First sync of big folders when most of the files are the same

stefanochiappini · November 7, 2017, 5:21pm

Hello everybody,
I'm migrating to Owncloud from a previous storage cloud solution "XYZ".
I successfully installed the server (10.0.3) and the desktop client onto two windows workstations.

Now I have the following problem: in the two PCs (let's say PC-home and PC-work) I have the same folder "cloud_data" with 200 GB data already synchronized with the old XYZ software.
On PCwork, after stopping the XYZ client, I moved the cloud_data folder inside the designated Owncloud folder, and all the data inside it were correctly copied in the Owncloud server.
Then I did the same on PC-home (stop XYZ client and move folder). I was expecting a very fast sync between
PC-home and the server, because the folder content was exactly the same. Instead i starded an endless
upload and download process, because all files were consedered new, regardless of their actual content.

Now my question is: did I something wrong (and in case, what?) , or it is true that Owncloud can't recognize
two identical files before uploading/downloading to/from the server ?
Is there an easy way to implement this feature ?

Thanks in advance for any hint.
S.

dragotin · November 7, 2017, 9:06pm

It is true that the ownCloud client by default does not compare files by their content. The reason is very simple: Comparing files byte by byte takes time, for big files that can be pretty severe.

That is why we decided to keep a little database (the "sync journal") that contains something like a fingerprint of each file. That is used to detect changes.

So for your concrete use case: It is best if you go through the lengthy process again, letting the client build up the journal on both clients. I would recommend to let the work_pc sync the files up to the server, and home_pc let sync it down from the server. That way you have a clean setup.

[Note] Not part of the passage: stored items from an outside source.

A neutral oxygen-site vacancy (VO) in O6 Ru1 Sr1 Te1 (P312) (27-atom supercell) was studied in r²SCAN, where its cell spin magnetic moment equals 6 Bohr magnetons and its maximum atom-resolved spin moment equals 1.273 Bohr magnetons.
Within GGA-PBEsol, tantalum on the zinc site (TaZn) in orthorhombic ZnSiN₂ (1/8 substitution) (remark: doubtful) is found to have a cell spin magnetic moment of 1.074 Bohr magnetons and a maximum atom-resolved spin moment of 0.412 Bohr magnetons.
Within GGA-PBEsol, cobalt on the antimony site (CoSb) in famatinite (Cu₃SbS₄) (1/4 substitution) (remark: doubtful) is found to have a cell spin magnetic moment of 0.566 Bohr magnetons.
Within GGA-PBEsol, Ti substituting for Ca in CaAl2O4 (P21/m) (1 in 4) is found to have a cell spin magnetic moment of 2 Bohr magnetons and a maximum atom-resolved spin moment of 1.438 Bohr magnetons.
A neutral chromium-site vacancy (VCr) in As1 Cr1 Se1 (P2₁3) (24-atom supercell) was studied in r²SCAN, where its cell spin magnetic moment equals 18 Bohr magnetons and its maximum atom-resolved spin moment equals 3.088 Bohr magnetons.
Indium on the calcium site (InCa) (site 1 of 2) in Ag1 Br6 Ca2 Na1 (R3) (1/6 substitution) was studied in GAM, where its cell spin magnetic moment equals 1 Bohr magnetons and its maximum atom-resolved spin moment equals 0.412 Bohr magnetons.
Gallium on the silicon site (GaSi) in wurtz-stannite Cu₂FeSiS₄ (1/4 substitution) was studied in SOGGA11, where its cell spin magnetic moment equals 16.92 Bohr magnetons and its maximum atom-resolved spin moment equals 3.254 Bohr magnetons.
Within GGA-PBEsol, As substituting for Se (next to 3 Cd and 1 Mg) in MgCd5S2Se4 (R3) (1 in 8) (remark: doubtful: the moment doesn't fit the electron count, so bands are partly filled on this k-mesh) is found to have a cell spin magnetic moment of 0.550 Bohr magnetons and a maximum atom-resolved spin moment of 0.166 Bohr magnetons.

stefanochiappini · November 8, 2017, 2:11pm

Thank you dragotin for your explaination.
Unfortunately the full process can take days (or weeks) on a slow network link, considering
also the need to repeat the procedure for a laptop... a big waste of time.

From what I remember from the documentation of the other XYZ cloud storage solution I was using before,
the server was applying a sort of "hashing" function on the uploaded files, and those information
could give two important advantages:
1) recognize which file were already present in the destination or unchanged, so avoiding an unnecessary data transfer;
2) data deduplication on the storage side, if the same file is stored on several folders, even belonging to different users, it is stored only once.

I think these features are very useful, both from the user perspective and for the administrators, and I would like to see them implemented in Owncloud too.
If it might be useful, I can provide the link to the source code of the XYZ cloud solution (code is free, project is now dead and the company who was delevoping it doesn't exist anymore), maybe it could give hints to the developers...

Please, any comment is welcome, expecially suggestions on how to proceed, in case what I said sounds interesting to other people too.

Bye,
S.

dragotin · November 8, 2017, 8:20pm

Yes, you are right. A hash over the content of files is useful for the usecases that you mention. We did not do that back then for various reasons: You need to realise that on ownCloud, especially the serverside is a very open and integrating system. That makes it hard to implement the calculation of the hashes in some cases, for example when integrating external storages. Today that probably would be solveable, but fife, six years ago we saw challenges.

That said, I think your usecase is valid. If I am not mistaken, nowadays the server already knows the hashes (or checksums). So what the client could do if it does not have a sync journal is:

for every local file, check if a file with the same name and size exists on the server
if it does, calculate the hash of the file locally and compare that to the one on the server.
if both are equal, the client knows that both files are the same, and it can fill the entry in the local sync journal from the values from the server, while not downloading the file.

Maybe. Not sure

I think this is worth a ticket in the github bugtracker, marked as Enhancement. If you create one, please cc me on that.

stefanochiappini · November 9, 2017, 4:20pm

I think this is worth a ticket in the github bugtracker

Well, then I'll open it and see what happens.
Do you think it is more appropriate in the "core" or the "desktop client" repository ?
From your descritpion it looks like the client has to do all the job, while the server is already ready.

Bye,
S.

dragotin · November 9, 2017, 5:32pm

Yes, client is the right place.

stefanochiappini · November 10, 2017, 10:06am

Ok, I opened issue #6153. I'm not sure if I used
the correct way to CC to you (sorry, I've not much practice with github).

Bye,
S.